A costume designer thinks up the costumes – not just what a character might likely be wearing, but how that outfit could enhance the character’s personality, or reflect a time period or social status. There’s often a lot of thought to colour – indeed, colour can reflect the plot, or help us distinguish good guys from bad guys. Tone and texture help create the world a character lives in. A costume may also distort or enhance the character’s body – Julia
Roberts famously thanked a costumer for giving her cleavage in Erin Brockovich. Sandy Powell, while working on Interview with the Vampire: The Vampire Chronicles, said “It was different. Tom Cruise was lovely to me, but there were many discussions about his height in relation to Brad Pitt’s. There are always vanity concerns.”
The costume designer has a whole wardrobe department working under them to realize the film’s look. They’ll also be consulting and influencing the makeup and hair stylists as well. A wardrobe department consists of set costumers (usually for each of the lead characters), key costumers, and a costume supervisor. The tasks are split between the “making wardrobe”, the people who use the designs to create or acquire the costumes in pre-production (before filming) and the “running wardrobe”, the people who maintain costumes during filming and make sure they’re available each day of filming.
“As a costume designer,” says Powell, “you need to be able to sew. Not be the greatest tailor or sewer in the world but you have to know how things are constructed otherwise you can’t talk to your tailors and your cutters and your seamstresses. You have to be able to understand their job to tell them what to do. You can’t just not have any knowledge of construction.”
The assistant designer helps the designer with research, shopping, rentals and fittings for all characters; the designer is creating a vision which will be informed by all kinds of inspiration. The costume supervisor is in charge of
coming up with a realistic budget (Sandy Powell had a 2 million dollar budget for The Aviator!), keeping track of all the receipts, and managing the demands of the production schedule (like, which costumes will be needed on which day). The set costumer is in charge of costume continuity – if someone removes a sweater in the first part of the scene, it needs to stay off.
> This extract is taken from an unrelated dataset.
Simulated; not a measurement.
{"material": "amorphous B₅₂H₂₃N₁₅Si₁₀ at 2.345 g/cm³", "nominal_atomic_percent": {"B": 52.0, "H": 23.0, "N": 15.0, "Si": 10.0}, "how_its_cells_were_made": "Learned potentials (NEPs) cooled 6 melts of about 120 atoms (starting temperature 3000 to 3300 K) at 6.6 to 7.3 K/ps, at the stated density. Of several coolings of each, the amorphous one of lowest energy was annealed by the learned potential PET-MAD. The amorphous ones were 6 from NEP89. VASP, in r²SCAN+rVV10 without spin, then relaxed each glass's atoms at 0 K. Springs hindered gas molecules from forming while it was hot. The density is an input. So fast a quench leaves far more dangling bonds than a real film has, and the composition may really crystallise or unmix.", "cell": "Number 4 of 6. One cell's values scatter about the glass's.", "atoms_in_the_cell": {"B": 61, "H": 27, "N": 18, "Si": 12}, "structure": {"method": "A learned potential's quench, last relaxed in r²SCAN+rVV10 by our DFT code.", "cubic_cell_side_angstrom": 9.667, "positions_angstrom": {"B": [[3.84, 0.63, 4.18], [7.53, 1.49, 3.83], [1.99, 2.02, 7.34], [2.59, 4.2, 5.51], [5.43, 6.33, 7.53], [8.34, 5.4, 0.48], [4.08, 9.4, 6.32], [0.1, 6.54, 2.77], [8.61, 8.15, 9.41], [4.21, 6.07, 8.8], [2.03, 6.64, 6.81], [2.6, 6.01, 8.27], [1.69, 7.92, 0.52], [7.68, 6.96, 0.41], [0.29, 9.5, 4.02], [4.25, 3.87, 5.77], [9.22, 2.32, 4.92], [2.05, 2.13, 0.22], [0.53, 7.98, 8.81], [3.51, 4.44, 8.53], [0.33, 5.22, 0.16], [9.34, 5.21, 1.83], [5.76, 0.26, 6.33], [0.45, 8.72, 5.56], [7.21, 4.45, 2.79], [1.29, 6.2, 1.44], [0.4, 6.08, 4.45], [9.11, 7.39, 5.75], [3.68, 7.98, 1.96], [8.8, 1.91, 6.54], [0.79, 1.63, 6.15], [5.54, 4.83, 6.63], [4.74, 4.08, 2.85], [5.55, 8.79, 5.03], [6.41, 2.11, 2.75], [2.28, 3.44, 2.35], [3.75, 7.13, 7.35], [0.94, 1.44, 4.42], [3.19, 6.85, 5.53], [8.5, 8.05, 1.55], [4.58, 3.55, 7.44], [7.72, 0.4, 6.47], [1.87, 4.9, 6.97], [1.88, 5.77, 5.33], [7.06, 0.15, 4.92], [0.24, 8.87, 0.64], [8.5, 3.33, 7.61], [5.25, 4.81, 8.36], [0.63, 7.92, 2.03], [8.13, 9.58, 3.48], [7.47, 1.9, 5.47], [2.96, 3.43, 6.98], [8.51, 8.86, 5.09], [1.38, 6.45, 9.35], [8.07, 6.33, 1.94], [3.7, 5.37, 4.79], [0.75, 7.78, 6.96], [9.22, 1.27, 3.41], [9.06, 6.47, 8.94], [4.86, 6.48, 5.89], [1.68, 0.2, 5.36]], "H": [[1.76, 4.19, 3.11], [6.02, 4.38, 9.23], [5.38, 1.37, 6.07], [4.72, 3.09, 5.02], [6.52, 7.06, 0.2], [2.72, 1.12, 7.6], [7.81, 4.57, 5.04], [2.32, 5.79, 1.85], [4.98, 9.29, 4.06], [9.02, 6.22, 5.21], [0.97, 8.73, 3.04], [6.71, 1.7, 8.59], [0.31, 0.38, 0.79], [7.87, 8.9, 8.82], [6.38, 7.03, 7.7], [2.56, 8.81, 7.51], [1.83, 1.99, 3.88], [4.64, 1.5, 4.28], [8.75, 6.08, 7.87], [4.38, 6.45, 0.23], [3.14, 7.78, 4.82], [2.33, 0.17, 2.73], [8.26, 7.25, 6.57], [3.15, 3.94, 9.55], [5.09, 2.52, 7.74], [2.05, 3.4, 4.86], [2.96, 7.52, 2.78]], "N": [[5.57, 9.26, 9.53], [3.13, 0.22, 5.4], [4.44, 5.36, 3.48], [3.7, 3.23, 2.33], [3.07, 8.36, 0.7], [8.46, 2.32, 0.53], [3.27, 0.49, 2.86], [6.12, 3.55, 2.74], [8.77, 4.02, 2.66], [1.45, 2.69, 1.46], [7.63, 8.99, 2.23], [3.27, 1.34, 0.22], [5.11, 7.92, 2.2], [5.63, 1.21, 1.95], [1.25, 2.4, 8.69], [7.03, 5.87, 2.85], [3.58, 8.71, 7.61], [5.67, 7.33, 4.94]], "Si": [[9.43, 2.49, 1.93], [6.36, 0.33, 8.19], [3.98, 1.61, 1.79], [9.28, 4.23, 4.39], [7.8, 3.71, 9.36], [5.57, 6.67, 3.34], [9.25, 1.75, 8.75], [6.06, 9.22, 1.59], [9.48, 0.06, 7.3], [7.12, 3.73, 6.23], [3.86, 9.42, 9.3], [0.59, 4.08, 8.22]]}}, "density": {"method": "It's an input.", "g_per_cm3": 2.34}, "pressure": {"method": "The static pressure at that density, in r²SCAN+rVV10 by our DFT code.", "known_error": "It was within 1.5 GPa of VASP's in 19 films. It depends on the quench, and isn't a prediction of a deposited film's stress.", "gpa": 6.3}, "thermal_conductivity": {"method": "Calculated by the harmonic theory of Allen and Feldman, in r²SCAN+rVV10 without spin, by our plane-wave PAW DFT code. That relaxed the cell's atoms again at its volume, to 0.003 eV/Å, and found its force constants by perturbation theory, at 500 eV and the k-point (¼, ¼, ¼). They were interpolated to 4×4×4 wavevectors, with the long-ranged forces of the Born charges. A mode's diffusivity sums its couplings to the others by the heat flux, and we gave that sum's delta function a Gaussian's standard deviation of 2.1 meV, which is four spacings of the lower half of the modes. The modes have Bose–Einstein statistics, and the structure is frozen at every temperature. Anharmonicity, the long free paths of sound waves, any electrons' heat and a film's interfaces are left out.", "known_error": "It failed its check, and can read far too low. For 17 films of silicon nitride, silicon and carbon at room temperature, it gave a median 0.7 of the measured value, and 0.4 to 1.0 for eight in ten. It told them apart no better than one constant does. Hydrogenated silicon came out at a third of the measured value, and a bulk diamond-like carbon at under a tenth. Three carbon films read 0.8 to 1.5 at room temperature, and 0.4 to 0.9 at 100 K.", "cautions": ["Some of these results are doubtful; see the notes after them."], "at_300_k_w_per_m_k": 1.09, "along_x_y_and_z_at_300_k_w_per_m_k": [1.15, 0.995, 1.12], "by_temperature_w_per_m_k": {"100 K": 0.395, "150 K": 0.63, "200 K": 0.821, "250 K": 0.971, "300 K": 1.09, "400 K": 1.24, "500 K": 1.34, "600 K": 1.4}, "notes_on_the_results": {"cautions": ["In this cell, halving or doubling the Gaussian changes the value at 100 K by 20%."]}}, "dielectric_response": {"method": "Perturbation theory in r²SCAN+rVV10 by our DFT code, on a shifted 2×2×2 mesh, with the ions' part from the harmonic modes at Γ. One soft mode can dominate that part in a cell.", "known_error": "These weren't checked against measurements, and defect levels in a quenched cell's gap can inflate them. In 16 cells the electronic constant was a median 7% above that of a method in VASP, and the static one 11%.", "electronic_dielectric_constant": 8.35, "static_dielectric_constant": 12.2, "mean_born_charges_e": {"B": 0.32, "H": -0.28, "N": -2.65, "Si": 3.01}}, "run_times": ["r²SCAN+rVV10 relaxation, perturbation theory with a field and Allen–Feldman sums in our DFT code (118 atoms): 547 s on 16 vCPUs (AMD EPYC)."]}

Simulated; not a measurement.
{"formula": "In2S3", "space_group": "I4_1/amd", "property": "pair of antisites", "of": {"defect": "In and S on each other's sites", "ends_as": "another defect, in which an exchanged atom lies far from the site that it was given", "charge": 0}, "method": {"name": "r²SCAN supercell, relaxed in a fixed cell", "program": "dft", "known_error": "It wasn't checked against measurement; in seven tests a larger cell changed it by up to 0.34 eV, and may change it by more where the two atoms aren't neighbours or leave their sites."}, "notes": ["Two nearby atoms of unlike elements, from among In and S, were exchanged in a supercell of 80 atoms that repeats every 10.9 Å, and all atoms were relaxed in the fixed cell.", "Only the neutral defect was calculated, though in a crystal with a gap a charged one may cost less.", "An element's sites are numbered in the order in which the structure lists them.", "The remaining notes are on the crystal's structure and ground state.", "The gap in r²SCAN is typically 20 to 30% too narrow, by our tests."], "structure": {"origin_choice": 2, "cell": {"a": 7.678, "c": 32.653}, "sites": [["In", "8c", 0, 0, 0], ["In", "8e", 0, 0.25, 0.2045], ["In", "16h", 0, 0.018, 0.6679], ["S", "16h", 0, 0.0066, 0.7493], ["S", "16h", 0, 0.0118, 0.0778], ["S", "16h", 0, 0.0217, 0.4129]], "relaxed_in": "r²SCAN", "starting_structure": "a measured one from the Crystallography Open Database"}, "values": {"energy_to_exchange_two_nearby_atoms_eV": 3.55}, "ground_state": {"method": "r²SCAN", "program": "dft", "energy_above_hull_meV_per_atom": 0, "magnetic_order": "none"}, "notes_on_the_results": {"notes": ["The cheapest pair that stays exchanged is In2–S2 (4.46 Å), whose exchange takes 3.55 eV.", "The exchanged In ends 1.8 Å from the site that it was given, so the energy is that of what the swap turns into, and not of a plain pair of antisites. The distances that shorten by 0.4 Å or more, to under 3.6 Å, are 1 S–S from 2.48 to 2.03 Å, 1 In–S from 4.52 to 2.63 Å, 2 In–S from 4.19 to 2.87 Å, 1 In–S from 4.02 to 2.83 Å and 1 S–S from 4.56 to 3.56 Å. Besides, 2 S and 2 In move by 0.6 to 1.8 Å.", "The crystal's gap in r²SCAN is 1.40 eV, and the swap leaves 4.0 electrons in it, about 0.4 eV above the valence band. Further filled levels lie up to about 0.2 eV above the valence band.", "A learned potential (PET-OMat) gave DFT its first guesses, and found no other low minimum by pushing the atoms around this pair, leaving aside any in which it goes back. Also relaxed: In1–S2 (4.53 Å) from its first guess, 0.49 eV higher; In2–S1 (4.56 Å), 0.52 eV higher; In1–S2 (4.53 Å) from a pushed guess, 0.62 eV higher; In2–S2 (4.52 Å), 0.77 eV higher; In3–S3 (2.66 Å), 1.12 eV higher; In3–S1 (2.66 Å), 1.18 eV higher; In3–S2 (4.84 Å), 1.49 eV higher; In1–S1 (2.68 Å), 1.99 eV higher; In2–S3 (4.67 Å), 2.01 eV higher. In3–S2 (2.56 Å), In1–S2 (2.54 Å), In2–S1 (2.48 Å) and In2–S3 (2.49 Å) don't count, since on relaxing one of the two atoms goes back to its own site. Further pairs were relaxed only with that potential, which puts In3–S3 (2.71 Å), In1–S1 (6.05 Å), another In1–S1 (6.05 Å) and In1–S3 (4.78 Å) higher, though it can misrank them, but can't rule out In1–S2 (4.68 Å). The relaxation kept any symmetry that the pair has, which may be all that stops its atoms from going back."]}, "run_times": {"this_property": ["The learned potential PET-OMat, relaxations of a supercell with an antisite pair, 2 runs (80 atoms): 1.7 min (7 defect positions) and 1.9 min (11 defect positions) on 16 vCPUs (AMD EPYC).", "r²SCAN relaxation in a fixed cell, 17 runs (80 atoms, 6 k-points): from 44 s (7 steps) to 3.8 min (21 steps) on 16 vCPUs (AMD EPYC), summing to 33 min.", "r²SCAN single point, 35 runs: from 15 s (40 atoms, 30 k-points) to 2.1 min (80 atoms, 6 k-points, spin-polarised) on 16 vCPUs (AMD EPYC), summing to 39 min.", "r²SCAN single point (40 atoms, 12 k-points): 21 s on 4 vCPUs (AMD EPYC).", "Together these used 20 vCPU-hours.", "Its runs, timed or not, include those on the perfect crystal."]}}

And if someone is shot, their jacket needs to have a bullet hole thereafter. That kind of thing. The key costumer will supervise the set costumers and maintain the principle costumes for the lead actors’ wardrobes. The truck costumer is the person inside the wardrobe trailer at the shoot; they make sure the costumes for the actors are in their personal trailers\dressing rooms when they’ll need them, clean or dirty as the shoot requires. A dresser helps with fittings and alterations, and getting all those extras into their costumes.
There are dozens of people thinking about what jeans will do the job, and how they’ll look, and how distressed they should be, and if they need to be hemmed, and where to buy them, and if they’re affordable, and what wonders they’ll do for someone’s bum, and how to transport them to the set, and if they’ll need to be ironed or if wrinkly is more the thing, and of someone will need help wriggling into them, and if they’ll need to be washed at the end of the day, or if they’ll smell like horse, or need blood splatter. Someone did a piss-poor job of the jeans job on the set of War of the Worlds, because Tom Cruise, who played a lowly construction worker, was spotted wearing a $300 pair of jeans while operating a crane. Not bloody likely, and not likely to occur on Powell’s watch, either. Ever humble, though, she insists “a costume designer’s contribution is to help make some believable characters, that’s all.”
Sandy Powell is responsible for the beautiful look of Cinderella – and while Cinderella’s ball gown is obviously a showstopper, I was even more enamoured with Cate Blanchett’s eye-catching pieces.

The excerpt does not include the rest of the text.